I can’t believe I’m going to say this, but…holy crap it’s Friday already. Not only that but it’s March! Time flies doesn’t it. Well, despite a week that oddly enough has flown by for me, it was chock full o’ learnings. So, let’s get to it before it’s the weekend.
- CV jr went on his first date this past weekend and while I was cleaning the garage, I gave him the fabulous advice of, “look don’t be a dumbass; treat her well.” Despite double standards not being fair, I predict when my little baby girl goes on her first date I won’t be cleaning the garage…I’ll be cleaning my gun.
- When you have 9 smoke alarms in the house and 1 is beeping every time you aren’t near it because it’s battery is dying, it’s best to just change all 9. Costs more, but saves hours of frustration.
- I didn’t know that IMDb’s movie ratings were the actual number of people who have seen the movie until I looked up The Artist, which had a rating of 8.
- Related, I’m glad Jean Dujardin didn’t talk in the artist because I couldn’t understand a friggin word he was saying at the Oscars.
- Having to ask someone, “Is that cool or what?” more than once in a single conversation should be a clue that it’s not.
- Given how much coverage NASCAR got for the Daytona 500 that ended after midnight on Tuesday morning, I’m guessing they stage more rain delay, in-car Tweets, yellow flag car careening out of control into jet dryer truck filled with jet fuel on non-holiday Monday night events. Hey, if it works.
- I found one of my co-workers who helps make up the far left side of the bell curve. How’d I find him? Well the conversation went like this:
Him: Do you have a product picture like this one? (sends me a pic of our product)
Me: Ummm, yeah I have the one in the pic you sent me. Will that work for you?

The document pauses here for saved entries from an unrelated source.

PBEsol predicts that BaCuSb in P-6m2 (remark: without LO-TO splitting) has a highest-frequency Γ mode without LO–TO splitting of 178 cm⁻¹. PET-OMAD-S (machine-learned potential) predicts that ZrAuAg2 in I-4m2 has an elastic stiffness c44 of 71.45 GPa, a Hill-averaged Poisson ratio of 0.386, a polycrystalline P-wave velocity of 3.811 km s⁻¹, an aggregate shear-wave velocity V_S of 1.640 km s⁻¹ and an elastic Debye temperature θ_D of 211.4 K.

Computed values

- Pb₂CdSn₂S₅ [No. 166], biaxially strained by +1.5% in the (0001) plane: DFT-HSE06 theoretical smallest direct gap 0.670 eV
- cadmium diphosphide [No. 98]: revPBE0 theoretical smallest direct gap 2.897 eV [expt.: CdP2 (P43212): band gap 2.02 eV (single crystal, 293 K)]
- Sr₂ZnO₂Br₂ [No. 12]: DFT-r2SCAN theoretical smallest direct gap 4.424 eV
- copper zinc silicon sulfide [No. 7], biaxially strained by +0.75% in the (001) plane: DFT-HSE06 theoretical smallest direct gap 3.036 eV [expt.: unstrained Cu2ZnSiS4 (wurtz-stannite, Pmn21): smallest direct gap 3.32 eV (300 K)]
- InGa₂P₂Sb [No. 44], under uniaxial strain of -2.25% in the [010] direction, other dimensions fixed: PBEsol+D3(BJ) theoretical smallest direct gap 0.237 eV
- W2AlGaS8 [Cm], +2.25% shear strain between [010] and [100]: TM (remark: doubtful: the gap is so narrow that the bands may be crossed or inverted) theoretical smallest direct gap 0.523 eV
- RbBiS₂ [No. 166]: B3LYP theoretical smallest direct gap 2.869 eV
- In₂Ga₂AlAs₅ [No. 160]: DFT-HSE06 theoretical smallest direct gap 0.734 eV
- Ag2CaSnCl6 [R3]: PBE0 theoretical smallest direct gap 5.194 eV, shear modulus (Hill average) 7.01 GPa, Young's modulus (Hill average) 19.49 GPa, elastic constant C11 40.33 GPa, elastic constant C12 25.89 GPa, elastic constant C13 25.10 GPa
- ScSeF [No. 12], biaxially strained by +0.75% in the (001) plane: HSE06+D3 theoretical smallest direct gap 2.717 eV, energy relative to the unstrained cell 0.643 meV/atom, mean in-plane stress, positive in tension 0.911 GPa
- InGaAl₂P₄ [No. 115]: DFT-HSE06 theoretical smallest direct gap 2.395 eV
- LaAuO₂ [No. 166], biaxially strained by +1.5% in the (0001) plane: DFT-HSE06 theoretical smallest direct gap 3.739 eV, energy relative to the unstrained cell 4.400 meV/atom, mean in-plane stress, positive in tension 2.392 GPa
- strontium thioaluminate [No. 97]: r2SCANh theoretical smallest direct gap 5.048 eV
- BN [F-43m], +2.4% uniaxial strain along [001]: HISS theoretical smallest direct gap 11.46 eV, energy relative to the unstrained cell 8.341 meV/atom, uniaxial stress, positive in tension 19.48 GPa [expt.: BN (hexagonal (layered), P63/mmc): smallest direct gap 6.42 eV (film, 300 K, photocurrent excitation spectroscopy)]
- Mg₂Hf₂GeO₈ [No. 5]: DFT-HSE06 theoretical smallest direct gap 5.479 eV
- In2Ga2BN5 [I-4m2]: DFT-HSE06 theoretical smallest direct gap 1.916 eV, hole mass (harmonic mean over directions) 0.380 m_e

First-principles data

ordered Ta<sub>2</sub>W<sub>0.5</sub>Mo<sub>0.5</sub> in P4/mmm by PET-MAD-S 1.6 (machine-learned potential) -> K<sub>0</sub> 165 GPa
FeCo<sub>2</sub>Pd<sub>2</sub>Pt in Cm by SevenNet-l3i5 (machine-learned potential) -> mean atomic volume 13.6 Å3/atom
TiPt in Pnma, (010) surface, 8.9 Å film by PBEsol -> density of electronic states g(E) within roughly 0.2 eV on either side of the Fermi level 1.296 states/eV per atom
ordered Hg<sub>0.4</sub>Zn<sub>0.6</sub>Te in Cm by PBEsol (remark: doubtful: the gap is so narrow that the bands may be inverted) -> average electron effective mass 0.03 m0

We ran PBEsol ΔSCF on r2SCAN+rVV10 geometries on a surface Al atom (bonded to 6 Ni and 2 Al, and to Cl of the adsorbate; 0.2 Å above the adsorbate-free surface's top heavy atom; one of 4 alike) beside intact adsorbed WCl5 on NiAl(110) (clean surface) (coverage 1.08 per nm²) (remark: its lab check passed, but had no case like this; its calibration, in a metal, may not carry over) and found that its core-level Al 2p3/2 binding energy (from the Fermi level, calibrated to one measured line) is 72.71 eV.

MnC2O6 [R-3], sheet, 2 layers | HISS | theoretical electronic band gap: 3.9 eV
As4BiLa5 [I4/mmm, No. 139], (1 1 0) facet, 9.3 Å film | HSE12s (remark: doubtful: the gap is so narrow that the bands may be crossed or inverted) | theoretical electronic band gap: 0.1 eV
HfNbMn2 [P4/mmm], (110) surface, 4.3 Å film | PBEsol+DMFT | theoretical electronic band gap: 0.0 eV
CaN6Zr5 [C2/m, No. 12], (0 1 0) facet, 4.9 Å film | PBEsol | theoretical electronic band gap: 0.0 eV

Him: Yeah, it sure will. Thanks.
Me: Happy to help and let me know if you already have something you would like me to not provide again.

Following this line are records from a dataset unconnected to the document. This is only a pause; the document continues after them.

First-principles data

Task: estimate the r2SCAN meta-GGA result for a monoclinic Ca₃Ga₂P₄(100) slab in C2/c, No. 15.
Answer: surface energy 0.69 J/m2

Q: What does r2SCAN meta-GGA give for an orthorhombic Sc₄ZrN₅(010) slab in Immm, No. 71 (remark: on (010), N next to Sc, H to N and Sc)?
A: The barrier to splitting adsorbed NH3 in r2SCAN is 0.60 eV and the transition-state energy for splitting NH3 in r2SCAN is -0.07 eV.

Task: estimate the DD-RSH-CAM with spin-orbit coupling result for monoclinic ScMoO₄ in C2/m, No. 12.
Answer: calculated excess of the least direct gap over the band gap by DD-RSH-CAM 0.19 eV

Task: estimate the r2SCAN meta-GGA result for a boron interstitial defect (Bᵢ) in hexagonal MoNiP₂ in P6₃/mmc, No. 194.
Answer: binding energy of one added B atom -2.47 eV, volume that one added B atom takes up 7.8 Å³ and change of the cell's net moment with one B atom added 0.00 μB

Task: estimate the r²SCAN+rVV10 result for AgCd2AlS4 in Pmn21.
Answer: calculated least direct gap 1.97 eV

Q: What does r2SCAN meta-GGA give for monoclinic La₂Mo₃O₁₂ in C2/c, No. 15?
A: The calculated band gap is 4.03 eV.
Experiment gives it a band gap of 3.6 eV (crystalline La2Mo3O12 with isolated MoO4 tetrahedra, powder, diffuse reflectance).

Q: What does DFT-LDA give for orthorhombic Ti₃Ru in Immm, No. 71?
A: The calculated band gap is 0.00 eV.

Task: estimate the r²SCAN+rVV10 result for tetragonal BaSnSb₂ in I4/mcm, No. 140.
Answer: density 6.20 g/cm³, energy above competing phases 7 meV/atom, cohesive energy 3.49 eV/atom and states at Fermi level 0.15 per eV per atom

Task: estimate the r2SCAN meta-GGA result for rhombohedral KZn₄Sb₃O₁₂ in R3, No. 146.
Answer: binding energy of a hydrogen-like donor 52.2 meV, orbital radius of a hydrogen-like donor 14.3 Å and static permittivity that screens a point charge 9.7

Q: What does r2SCAN meta-GGA give for a monoclinic Ho₂HgO₄(001) slab in C2/m, No. 12?
A: The surface energy is 0.66 J/m2.

Q: What does a calculation of effective masses (r²SCAN on HSE06's structure, without spin-orbit coupling) give for InAl2N3 in Cmc21?
A: The distance from the electrons' edge to the other spin's is 0.00 eV, the electrons' distance to the next band at their edge is 2.41 eV, the holes' least distance to the next band, among the states near their edge is 0.00 eV, the hole mass in the lightest direction is 0.83 mₑ, the hole mass in the heaviest direction is 2.92 mₑ and the distance from the holes' edge to the other spin's is 0.00 eV.

Q: What does r²SCAN+rVV10 give for monoclinic RuIn₁₅Sb₈P₈ in C2, No. 5?
A: The bulk modulus is 58 GPa.

Q: What does r2SCAN meta-GGA give for rhombohedral K₄Sn₂Si₃O₁₂ in R3̄c, No. 167?
A: The density is 3.95 g/cm³, the energy above competing phases is 24 meV/atom and the cohesive energy is 5.19 eV/atom.

Task: estimate the r²SCAN+U result for monoclinic Ti₃V₅O₁₆ in Cm, No. 8.
Answer: formation energy -2.65 eV/atom

Task: estimate the r2SCAN meta-GGA result for orthorhombic K₂CuNbSe₄ in Fddd, No. 70.
Answer: electronic permittivity by r2SCAN 4.83

Q: What does r2SCAN meta-GGA give for a nitrogen interstitial defect (Nᵢ) in orthorhombic Hf₃TaGa₂ in Fmm2, No. 42?
A: The binding energy of one added N atom is 2.34 eV, the volume that one added N atom takes up is 8.5 Å³ and the change of the cell's net moment with one N atom added is 0.00 μB.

DFT (r2SCAN) gives intermetallic YAu2 (space group P6/mmm, no. 191) a calculated VBM–CBM gap of 0.0 eV.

Computed values

Compound & Space group & Theory & Fraction of atoms, not counting oxygen and hydrogen, that pass into solution or the gas phase at pH 0 and a potential of 0 V [%] & Volume of oxygen-bearing solid decomposition products relative to the original volume at 0 V and pH 0 & Gibbs free energy relative to the stable Pourbaix phases at 0 V and pH 0 [eV atom⁻¹] \\
\hline
Ta8CN7 & Fm-3m & a Pourbaix diagram (r²SCAN, with tabulated energies of ions and oxides) & 50 & 2.0 & 1.64 \\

Simulation summary

When a Cd-for-In substitution in InZnLa [P6_3mc] (1 of 8 replaced) is calculated with r²SCAN, the DOS near EF (about ±0.4 eV) is 0.524 states/eV per atom.

We ran PBEsol on the ZrBaN2(100) surface [P4/nmm] (10.3 Å thick film) and found that its EA is 1.39 eV.

We ran r²SCAN on a Si-for-Al substitution in Al3U [Pm-3m] (1 of 24 replaced) (remark: not the ground state; doubtful) and found that its total magnetic moment per cell is 20.78 Bohr magnetons.

When a neutral I vacancy (site 2 of 4) in TlAlI4 [P21/c] (24-atom cell) is calculated with LDA, the total magnetic moment per cell is 1 Bohr magnetons and the largest single-site spin moment (m_max) is 0.688 Bohr magnetons.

DFT results

HfTiO4 (C2/m), +4.5% biaxial strain in the (001) plane, other dimensions held / DFT-PBEsol (remark: doubtful) / hole eff. mass (directional harmonic avg.) 3.695 m_0
In2AlP2Sb (Imm2) / DFT-PBE / hole eff. mass (directional harmonic avg.) 0.112 m_0
t-Se, +2% uniaxial strain along [11-20], other dimensions held / PBE+D3+SOC (remark: doubtful: it relaxed to a cell whose proportions differ from the given one's by over 8%) / hole eff. mass (directional harmonic avg.) 0.185 m_0 / ΔE vs. the undeformed cell 1.309 meV/atom / tension-positive uniaxial stress 0.772 GPa; vs experimental value: unstrained Se (trigonal, P3121): hole mass = 1.4 m_e (density-of-states)
ordered InSe₀.₇₅S₀.₂₅ (P3m1, no. 156) / DFT (r2SCAN) / hole eff. mass (directional harmonic avg.) 0.219 m_0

- Being stuck behind a Roach Coach food trunk for 5 miles that’s cooking bacon during the morning commute is pure torture.
- It took me a couple weeks but I finally figured out that the new urinal splash guards in our office smell like Hawaiian Punch. A disturbingly odd place to be brought back to my youth.
- Somehow George found a way to have an argument with himself. Unfortunately, he hasn’t kicked his own ass yet. Shouldn’t be too hard to find someone to help though as the line of people he is pissing off is getting longer daily.
- Not a day goes by that I don’t rethink my decision to not be a dick.
Turn off the email, set the phone on Do Not Disturb, grab one of your favorite beverages and join me in a toast, because it’s the weekend.